Ten Dimensions: imagine the same entire library beside other libraries on the same street. This should be easy to do…just think of that street in every town that has all the fast-food restaurants. Now imagine them as libraries.
Congratulations! You are now competent to understand string theory. But wait, there’s more!
Eleven Dimensions: imagine the same street identically reproduced in another city. We already got to imagine that every city has a fast-food restaurant street…change them ALL to libraries. See? Easy! Good luck finding french fries, though.
Congratulations! You are now competent to understand m-theory. Please publish your findings for the rest of us.

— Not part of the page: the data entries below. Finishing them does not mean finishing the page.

Relaxed structures: amorphous Fe67Si20Zr7Ta6

A learned potential made each cell by melting and quenching, and DFT then relaxed it at 0 K.

A cell of the glass, with its volume free (67 Fe, 20 Si, 6 Ta and 7 Zr atoms), relaxed in r2SCAN:
100
Lattice="10.9004 0 0 0 10.9004 0 0 0 10.9004" pbc="T T T"
Fe 10.446 7.095 0.076
Fe 7.729 10.471 0.095
Si 7.951 6.482 0.333
Fe 4.164 1.477 0.438
Fe 2.964 3.695 0.474
Fe 6.339 8.243 0.558
Fe 5.274 10.309 0.614
Fe 0.651 3.152 0.924
Ta 5.235 5.946 0.967
Fe 2.403 7.082 0.968
Fe 0.681 0.037 1.136
Fe 7.402 4.327 1.069
Si 2.94 10.132 1.087
Si 9.333 2.956 1.345
Fe 8.724 8.408 1.415
Zr 6.895 1.759 1.471
Si 9.266 10.752 1.872
Fe 2.282 1.407 2.14
Fe 4.655 3.157 2.098
Ta 0.563 8.493 2.187
Fe 0.725 5.479 2.408
Fe 9.193 6.156 2.471
Ta 4.269 8.421 2.549
Fe 3.301 5.636 2.593
Si 4.591 0.685 2.678
Si 6.915 7.329 2.721
Si 2.271 3.582 2.793
Zr 6.817 10.083 2.855
Fe 0.027 2.713 3.187
Si 6.386 4.57 3.196
Fe 0.021 0.174 3.388
Fe 8.515 3.568 3.377
Fe 2.693 10.375 3.608
Fe 8.665 1.214 3.826
Si 2.253 7.105 4.03
Fe 5.116 6.468 4.062
Zr 9.028 8.674 4.063
Fe 4.196 4.151 4.158
Fe 3.388 1.968 4.349
Si 10.165 4.752 4.445
Fe 10.808 6.91 4.471
Zr 6.142 1.946 4.735
Fe 7.734 6.203 4.821
Fe 4.889 10.363 4.784
Si 1.327 1.199 4.9
Fe 1.746 4.523 4.915
Fe 6.269 8.414 4.875
Ta 1.051 9.306 5.091
Fe 10.264 2.403 5.462
Fe 3.717 8.339 5.55
Si 9.614 10.877 5.512
Fe 8.289 3.852 5.737
Fe 5.956 4.658 5.656
Fe 3.607 5.777 5.835
Fe 7.287 10.385 5.798
Fe 4.018 3.239 6.351
Fe 9.552 6.326 6.548
Si 5.611 6.894 6.501
Fe 9.936 8.74 6.519
Zr 3.212 0.237 6.618
Fe 8.345 1.652 6.682
Fe 0.096 4.325 6.712
Ta 1.343 6.957 6.685
Fe 1.617 2.466 6.912
Fe 0.438 0.149 6.97
Fe 7.663 8.166 7.208
Fe 5.818 0.526 7.418
Fe 7.35 5.577 7.355
Fe 5.084 9.124 7.351
Ta 6.521 2.982 7.738
Si 2.437 4.776 7.691
Fe 4.965 4.981 8.018
Fe 3.747 7.093 7.971
Fe 2.265 9.083 8.022
Si 10.406 1.974 8.111
Fe 9.085 3.963 8.125
Zr 8.686 10.682 8.42
Fe 0.123 5.597 8.701
Fe 10.628 8.28 8.665
Zr 3.668 2.486 8.851
Fe 8.84 6.403 8.971
Fe 6.13 7.046 9.071
Fe 0.855 0.015 9.203
Fe 0.972 3.399 9.321
Fe 1.835 7.034 9.36
Si 6.145 9.599 9.377
Fe 3.733 10.596 9.483
Si 7.211 4.774 9.599
Fe 6.11 1.133 9.753
Fe 8.274 8.436 9.815
Fe 3.581 5.478 9.924
Fe 8.121 2.558 10.013
Fe 4.067 8.269 10.26
Fe 5.487 3.527 10.521
Fe 1.525 8.986 10.532
Fe 10.134 1.359 10.621
Si 1.882 1.532 10.646
Fe 9.643 4.641 10.617
Si 10.129 9.638 10.677
Si 1.165 5.278 10.882

A cell of the glass, with its volume free (67 Fe, 20 Si, 6 Ta and 7 Zr atoms), relaxed in r2SCAN:
100
Lattice="10.9132 0 0 0 10.9132 0 0 0 10.9132" pbc="T T T"
Fe 4.531 8.834 0.041
Fe 1.352 2.865 0.221
Fe 7.772 5.708 0.328
Zr 4.757 6.034 0.327
Fe 10.547 4.589 0.364
Fe 3.165 1.28 0.566
Fe 3.702 3.647 0.666
Fe 0.723 6.708 0.741
Fe 9.591 10.389 0.724
Fe 8.75 8.139 0.851
Fe 6.42 3.872 1.033
Zr 7.79 1.489 1.483
Fe 5.403 10.797 1.459
Fe 1.195 0.311 1.709
Si 3.236 9.992 1.656
Si 0.042 8.69 1.825
Fe 2.369 5.342 1.927
Fe 6.132 8.052 1.88
Fe 8.78 3.973 2.035
Fe 9.632 6.213 1.981
Fe 2.891 7.694 1.965
Fe 4.994 2.219 2.104
Fe 10.592 2.196 2.058
Fe 7.566 9.888 2.362
Fe 2.289 2.878 2.749
Fe 4.63 4.613 2.724
Fe 6.888 5.797 2.656
Si 0.209 4.493 2.783
Si 9.906 10.842 2.947
Si 8.477 7.726 3.226
Fe 3.422 0.727 3.32
Fe 1.645 9.483 3.322
Si 6.808 3.445 3.408
Fe 4.648 6.788 3.414
Fe 6.289 1.021 3.753
Fe 0.825 0.971 3.973
Zr 5.046 9.486 4.029
Zr 0.309 7.047 4.054
Fe 4.482 2.941 4.247
Si 2.834 7.772 4.419
Fe 6.676 7.399 4.567
Si 8.129 9.909 4.646
Zr 8.993 1.867 4.717
Ta 2.696 5.023 4.824
Zr 8.717 5.141 4.776
Fe 0.406 3.453 4.868
Fe 5.716 5.073 5.075
Fe 10.686 9.872 5.087
Fe 2.44 2.104 5.233
Fe 4.593 1.029 5.542
Fe 8.823 7.841 5.607
Fe 6.492 2.81 5.699
Ta 2.469 10.121 5.678
Fe 6.839 0.388 6.021
Si 0.525 1.02 6.289
Fe 0.438 5.533 6.362
Ta 4.53 7.422 6.356
Fe 4.01 3.428 6.516
Fe 6.884 8.954 6.481
Fe 2.006 7.532 6.642
Si 7.096 6.558 6.734
Si 10.679 7.969 6.772
Fe 9.183 10.581 6.843
Si 9.837 3.736 6.887
Si 4.893 10.096 6.944
Fe 1.43 3.145 7.161
Fe 3.153 0.986 7.388
Si 8.098 1.788 7.415
Fe 7.443 4.171 7.388
Fe 2.552 5.287 7.609
Fe 9.327 5.998 7.617
Fe 5.228 5.103 7.663
Fe 5.616 1.959 7.865
Ta 0.657 10.014 8.084
Fe 10.387 1.872 8.245
Fe 3.13 9.082 8.304
Fe 6.903 10.742 8.354
Fe 0.802 6.995 8.727
Fe 5.668 8.492 8.655
Zr 8.657 8.544 8.663
Fe 3.835 6.791 8.795
Fe 0.3 4.46 8.869
Fe 7.056 6.129 9.002
Si 1.814 1.488 9.135
Ta 3.592 3.348 9.102
Fe 9.079 0.219 9.4
Fe 8.796 4.19 9.417
Ta 4.502 0.072 9.47
Si 6.202 3.961 9.549
Fe 7.637 2.076 9.655
Fe 9.718 6.489 10.038
Si 2.136 5.222 10.277
Fe 0.097 8.792 10.336
Si 2.459 7.746 10.428
Fe 2.192 10.074 10.366
Fe 0.336 0.557 10.48
Si 6.767 7.806 10.579
Fe 5.504 1.941 10.672
Si 9.815 2.393 10.659
Fe 7.039 10.158 10.701

A cell of the glass, with its volume free (67 Fe, 20 Si, 6 Ta and 7 Zr atoms), relaxed in r2SCAN:
100
Lattice="10.9022 0 0 0 10.9022 0 0 0 10.9022" pbc="T T T"
Fe 4.009 7.023 0.026
Si 2.515 0.802 0.072
Fe 7.72 9.233 0.307
Fe 1.836 7.885 0.45
Fe 5.78 0.189 0.595
Fe 8.319 0.73 0.559
Fe 4.338 2.339 0.624
Si 3.589 9.572 0.556
Si 3.308 4.601 0.691
Fe 10.079 5.311 0.696
Ta 10.256 8.214 0.851
Si 9.622 2.912 1.026
Si 7.877 6.718 1.191
Fe 5.787 5.26 1.424
Fe 6.602 2.6 1.455
Fe 1.228 10.265 1.453
Zr 1.53 2.544 1.921
Zr 5.616 8.353 1.969
Fe 3.975 0.488 2.148
Fe 8.185 4.513 2.085
Si 9.772 10.561 2.082
Ta 1.201 6.072 2.156
Fe 3.643 6.268 2.339
Fe 2.9 8.622 2.638
Fe 7.047 10.696 2.629
Fe 4.294 3.494 2.734
Fe 8.347 8.548 2.664
Fe 9.59 6.438 2.883
Fe 10.552 4.012 3.069
Zr 8.64 1.949 3.411
Si 2.133 10.834 3.423
Fe 7.068 6.485 3.569
Ta 0.154 8.611 3.56
Si 5.667 1.674 3.715
Fe 6.56 3.888 3.667
Fe 2.482 4.486 4.023
Fe 0.035 0.587 4.134
Si 4.938 5.464 4.066
Fe 8.885 10.133 4.309
Si 8.659 4.759 4.41
Fe 2.255 7.08 4.418
Fe 3.18 1.826 4.459
Fe 4.577 7.753 4.498
Fe 6.767 8.843 4.521
Ta 4.49 10.27 4.551
Si 1.006 2.802 4.834
Fe 0.268 5.55 4.76
Fe 8.936 7.49 5.054
Fe 6.933 0.304 5.202
Fe 1.891 9.484 5.236
Fe 4.747 3.474 5.377
Fe 7.355 2.696 5.704
Fe 9.842 3.172 5.75
Fe 6.789 5.1 5.993
Fe 10.399 9.494 5.996
Fe 9.283 0.902 6.153
Fe 5.033 1.383 6.291
Fe 0.768 7.333 6.328
Fe 0.852 0.628 6.364
Zr 3.626 5.794 6.39
Fe 6.139 7.455 6.405
Fe 9.465 5.549 6.494
Fe 3.474 8.444 6.594
Fe 7.997 9.546 6.6
Fe 2.537 2.288 6.853
Si 3.148 10.833 6.851
Fe 5.508 9.824 7.22
Zr 0.976 4.601 7.426
Si 7.127 1.014 7.478
Fe 9.547 7.739 7.534
Fe 1.209 9.284 7.674
Fe 6.469 3.311 7.866
Si 4.134 3.505 7.884
Fe 8.901 3.597 7.882
Fe 0.041 2.1 8.089
Fe 7.794 6.06 8.08
Si 5.646 5.444 8.291
Si 2.293 7.131 8.418
Fe 4.694 7.526 8.433
Fe 7.174 8.39 8.509
Fe 1.718 0.548 8.69
Zr 9.68 10.271 8.695
Zr 4.586 0.982 9.003
Si 9.956 5.54 9.02
Fe 3.243 9.358 9.023
Fe 3.493 5.364 9.261
Fe 0.243 7.603 9.326
Fe 7.119 10.593 9.342
Si 9.095 1.948 9.564
Ta 2.255 2.981 9.685
Si 8.739 7.46 9.857
Fe 6.807 2.014 9.979
Fe 10.73 3.604 9.965
Fe 5.212 3.918 10.076
Fe 5.412 9.156 10.056
Si 1.012 9.723 10.11
Ta 7.805 4.504 10.342
Fe 6.341 6.761 10.264
Fe 1.317 5.613 10.36
Fe 0.04 1.018 10.862

A cell of the glass, with its volume free (67 Fe, 20 Si, 6 Ta and 7 Zr atoms), relaxed in r2SCAN:
100
Lattice="10.9122 0 0 0 10.9122 0 0 0 10.9122" pbc="T T T"
Si 1.306 10.205 0.146
Fe 10.103 0.215 0.193
Ta 5.792 2.853 0.195
Si 1.363 3.796 0.304
Fe 10.232 5.228 0.363
Fe 7.904 1.427 0.539
Fe 6.195 7.026 0.51
Si 3.539 1.685 0.865
Fe 3.633 4.142 0.996
Si 9.361 8.829 1.127
Fe 0.168 7.353 1.179
Fe 2.372 8.262 1.177
Fe 0.935 1.482 1.341
Si 4 6.41 1.405
Fe 8.22 3.607 1.538
Ta 5.81 0.195 1.647
Fe 5.865 4.899 1.555
Fe 4.656 8.704 1.638
Fe 1.776 5.617 2.014
Fe 7.076 8.794 2.052
Si 9.617 1.741 2.205
Fe 10.8 3.838 2.2
Fe 0.086 10.292 2.247
Zr 8.378 6.277 2.297
Fe 2.309 2.984 2.476
Fe 8.518 10.621 2.514
Zr 2.785 10.716 2.852
Fe 7.298 1.884 2.997
Fe 4.825 2.323 2.97
Fe 5.764 6.898 3.177
Si 1.195 8.322 3.269
Si 6.772 4.147 3.461
Fe 3.409 7.553 3.456
Fe 9.65 8.533 3.485
Fe 10.881 6.173 3.568
Fe 0.52 1.717 3.817
Zr 4.054 4.804 3.863
Fe 5.142 9.283 3.946
Fe 1.303 4.302 4.217
Zr 9.364 3.816 4.366
Fe 7.303 8.289 4.548
Si 2.729 2.305 4.615
Fe 0.374 10.152 4.618
Ta 7.102 0.035 4.762
Fe 4.626 0.623 4.868
Si 9.081 6.768 5.101
Fe 6.94 5.708 5.229
Fe 2.945 9.19 5.205
Fe 0.346 7.776 5.403
Si 9.971 1.11 5.607
Fe 2.464 6.718 5.592
Fe 4.972 7.154 5.755
Zr 6.769 2.922 5.923
Fe 1.644 0.634 5.965
Si 0.273 5.453 6.002
Fe 0.515 2.938 6.101
Zr 9.285 9.448 6.346
Fe 5.594 9.39 6.407
Fe 4.059 2.437 6.521
Fe 2.503 4.347 6.494
Si 4.843 4.793 6.464
Fe 8.831 4.966 6.736
Fe 7.487 7.559 6.922
Si 3.595 10.804 6.934
Fe 1.13 9.265 7.024
Fe 8.101 0.813 7.063
Fe 5.765 0.799 7.289
Fe 3.41 8.323 7.445
Fe 9.841 7.015 7.528
Si 9.372 2.853 7.551
Fe 1.351 6.844 7.742
Si 2.105 2.14 7.802
Fe 10.866 1.048 8.04
Ta 6.707 5.387 8.123
Fe 3.613 5.976 8.198
Fe 7.249 9.694 8.34
Fe 5.302 3.225 8.396
Si 5.665 7.744 8.459
Zr 0.656 4.346 8.577
Fe 1.933 10.661 8.727
Fe 4.61 9.876 8.771
Fe 9.113 5.051 9.046
Fe 7.58 2.91 9.141
Si 8.774 0.616 9.226
Fe 3.967 1.302 9.172
Fe 10.407 9.409 9.252
Fe 3.22 3.694 9.531
Fe 1.814 8.391 9.588
Fe 6.308 0.711 9.668
Si 10.839 6.866 9.691
Ta 8.255 7.537 9.934
Fe 1.613 1.713 10.029
Fe 4.952 5.367 10.167
Fe 4.011 7.732 10.21
Ta 9.933 2.754 10.511
Fe 2.224 6.026 10.455
Fe 5.961 9.17 10.537
Si 7.52 5.069 10.744
Fe 7.972 10.058 10.827
Fe 3.678 10.379 10.885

And yet, we can even go higher:
12 dimensions: imagine the same city from 11 dimensions along with other cities in the same country
13 dimensions: imagine the same country with other countries on the same continent
14 dimensions: imagine the same continent with other continents on the same planet
15 dimensions: imagine the same planet with other planets in the same star system
16 dimensions: imagine the same star system with other star systems in a constellation
17 dimensions: imagine the same constellation with other constellations in a spiral arm
18 dimensions: imagine the same spiral arm with other spiral arms in the same galaxy
19 dimensions: imagine the same galaxy along with other galaxies in a local group
20 dimensions: imagine the same local group with other local groups in a cluster
21 dimensions: imagine the same cluster with other clusters in a supercluster
And so on, and so on. Dimensions without end, as far as your imagination can take you. Enjoy! And, if you conquer the cosmos with your new-found understanding of dimensions, please be kind to the citizens.